Two Indiana high school students say that they have been pulled out of class five to seven times this year just to talk about bathrooms with the administration.
Noah Golliher and Leigh Kumpe are transgender boys at Burris Laboratory School in Muncie, Indiana, a school associated with Ball State University.
Golliher said he started using the boys’ restroom when he saw that the school had an open bathroom policy.
But students reported them using the boys’ room and then the administration stepped in. After a few meetings, the students were sent home with forms to fill out with their parents that stated their gender, names, and appropriate facilities.
Kathy Wolf is the vice president of marketing and communications at Ball State. She said that the form is intended to help build communication between the school and the families of trans students.
“The form is provided directly to students who have made specific requests related to preferred name, gender identity, or gender pronoun,” Wolf told the Daily News.

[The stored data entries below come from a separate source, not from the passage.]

Relaxed structures: NbW3S8

A uniaxial stress strained NbW3S8 along [010]. Positive strain is tensile. Indices refer to the conventional cell of the ordered crystal (Cm). On the hexagonal axes of the simpler crystal in which Nb and W aren't told apart, [010] is of the type <11-20>. The atoms and the rest of the lattice relaxed, so that the only stress is the imposed one.

NbW3S8 (Cm), -1% uniaxial strain along [010], relaxed in r2SCAN+D3(BJ) (VASP):
{"group": "Cm", "cell": {"a": 11.179, "b": 6.376, "c": 6.321, "beta": 106.9}, "sites": [["Nb", "2a", 0.4993, 0.5, 0.9982], ["S", "2a", 0.2882, 0.5, 0.7411], ["S", "2a", 0.2916, 0, 0.7449], ["S", "2a", 0.3727, 0.5, 0.2552], ["S", "2a", 0.3749, 0, 0.2508], ["S", "4b", 0.042, 0.2535, 0.7406], ["S", "4b", 0.1267, 0.2536, 0.2551], ["W", "2a", 0.0005, 0.5, 0.9981], ["W", "4b", 0.249, 0.2513, 0.998]]}

NbW3S8 (Cm), -1% uniaxial strain along [010], relaxed in rev-vdW-DF2 (VASP):
{"group": "Cm", "cell": {"a": 11.174, "b": 6.373, "c": 6.315, "beta": 106.89}, "sites": [["Nb", "2a", 0.4993, 0.5, 0.9982], ["S", "2a", 0.2879, 0.5, 0.7379], ["S", "2a", 0.2911, 0, 0.7417], ["S", "2a", 0.3734, 0.5, 0.2583], ["S", "2a", 0.3754, 0, 0.254], ["S", "4b", 0.0415, 0.2533, 0.7375], ["S", "4b", 0.1271, 0.2534, 0.2582], ["W", "2a", 0.0005, 0.5, 0.9981], ["W", "4b", 0.2489, 0.2513, 0.9981]]}

NbW3S8 (Cm), -2% uniaxial strain along [010], relaxed in r2SCAN+D3(BJ) (VASP):
{"group": "Cm", "cell": {"a": 11.202, "b": 6.312, "c": 6.328, "beta": 106.77}, "sites": [["Nb", "2a", 0.0011, 0, 0.0018], ["S", "2a", 0.1251, 0.5, 0.7489], ["S", "2a", 0.1276, 0, 0.7445], ["S", "2a", 0.2078, 0.5, 0.2554], ["S", "2a", 0.2115, 0, 0.2593], ["S", "4b", 0.3735, 0.2466, 0.7445], ["S", "4b", 0.4575, 0.2468, 0.2598], ["W", "2a", 0.4995, 0, 0.0019], ["W", "4b", 0.2513, 0.2489, 0.002]]}

NbW3S8 (Cm), -2% uniaxial strain along [010], relaxed in rev-vdW-DF2 (VASP):
{"group": "Cm", "cell": {"a": 11.198, "b": 6.309, "c": 6.322, "beta": 106.75}, "sites": [["Nb", "2a", 0.0011, 0, 0.0018], ["S", "2a", 0.1247, 0.5, 0.7457], ["S", "2a", 0.127, 0, 0.7414], ["S", "2a", 0.2082, 0.5, 0.2586], ["S", "2a", 0.2118, 0, 0.2624], ["S", "4b", 0.3731, 0.2469, 0.7414], ["S", "4b", 0.4581, 0.247, 0.2629], ["W", "2a", 0.4996, 0, 0.0019], ["W", "4b", 0.2514, 0.2489, 0.002]]}

NbW3S8 (Cm), -3% uniaxial strain along [010], relaxed in r2SCAN+D3(BJ) (VASP):
{"group": "Cm", "cell": {"a": 11.226, "b": 6.247, "c": 6.334, "beta": 106.65}, "sites": [["Nb", "2a", 0.0015, 0, 0.0018], ["S", "2a", 0.1251, 0.5, 0.7485], ["S", "2a", 0.1279, 0, 0.7441], ["S", "2a", 0.2072, 0.5, 0.2558], ["S", "2a", 0.2112, 0, 0.2596], ["S", "4b", 0.3737, 0.2469, 0.7441], ["S", "4b", 0.4572, 0.2471, 0.2602], ["W", "2a", 0.4996, 0, 0.0019], ["W", "4b", 0.2516, 0.2491, 0.002]]}

NbW3S8 (Cm), -3% uniaxial strain along [010], relaxed in rev-vdW-DF2 (VASP):
{"group": "Cm", "cell": {"a": 11.222, "b": 6.244, "c": 6.328, "beta": 106.62}, "sites": [["Nb", "2a", 0.0016, 0, 0.0018], ["S", "2a", 0.1247, 0.5, 0.7454], ["S", "2a", 0.1273, 0, 0.741], ["S", "2a", 0.2077, 0.5, 0.2589], ["S", "2a", 0.2114, 0, 0.2627], ["S", "4b", 0.3733, 0.2472, 0.741], ["S", "4b", 0.4576, 0.2473, 0.2633], ["W", "2a", 0.4997, 0, 0.0019], ["W", "4b", 0.2516, 0.2491, 0.002]]}

NbW3S8 (Cm), -3% uniaxial strain along [010], other dimensions held, relaxed in r2SCAN+D3(BJ) (VASP):
{"group": "Cm", "cell": {"a": 11.155, "b": 6.247, "c": 6.317, "beta": 107.05}, "sites": [["Nb", "2a", 0.0013, 0, 0.0018], ["S", "2a", 0.1239, 0.5, 0.7469], ["S", "2a", 0.1265, 0, 0.7423], ["S", "2a", 0.2087, 0.5, 0.2575], ["S", "2a", 0.2125, 0, 0.2613], ["S", "4b", 0.3724, 0.2469, 0.7424], ["S", "4b", 0.4586, 0.247, 0.2619], ["W", "2a", 0.4996, 0, 0.0019], ["W", "4b", 0.2514, 0.249, 0.002]]}

NbW3S8 (Cm), -3% uniaxial strain along [010], other dimensions held, relaxed in rev-vdW-DF2 (VASP):
{"group": "Cm", "cell": {"a": 11.15, "b": 6.244, "c": 6.308, "beta": 107.05}, "sites": [["Nb", "2a", 0.0014, 0, 0.0018], ["S", "2a", 0.1234, 0.5, 0.7436], ["S", "2a", 0.1258, 0, 0.7391], ["S", "2a", 0.2092, 0.5, 0.2608], ["S", "2a", 0.2128, 0, 0.2646], ["S", "4b", 0.372, 0.2471, 0.7392], ["S", "4b", 0.4592, 0.2473, 0.2652], ["W", "2a", 0.4996, 0, 0.0019], ["W", "4b", 0.2515, 0.249, 0.002]]}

The students are advocating against that form, which they say can out some students to their parents. If they don’t get it signed, then they will be referred to by their deadnames in school.
The form isn’t required by the school’s written policies, either.
“People aren’t willing to learn new things and they aren’t as open as they could or should be,” Golliher said.
While Burris’s system isn’t ideal, it’s better than other schools in Indiana. The Daily News talked to a transgender student at Monroe Central Jr./Sr. High School who said that he just has to hold it in all day because he is afraid to tell the administration that he’s transgender.
“It kind of makes me uncomfortable using the women’s restroom,” he said.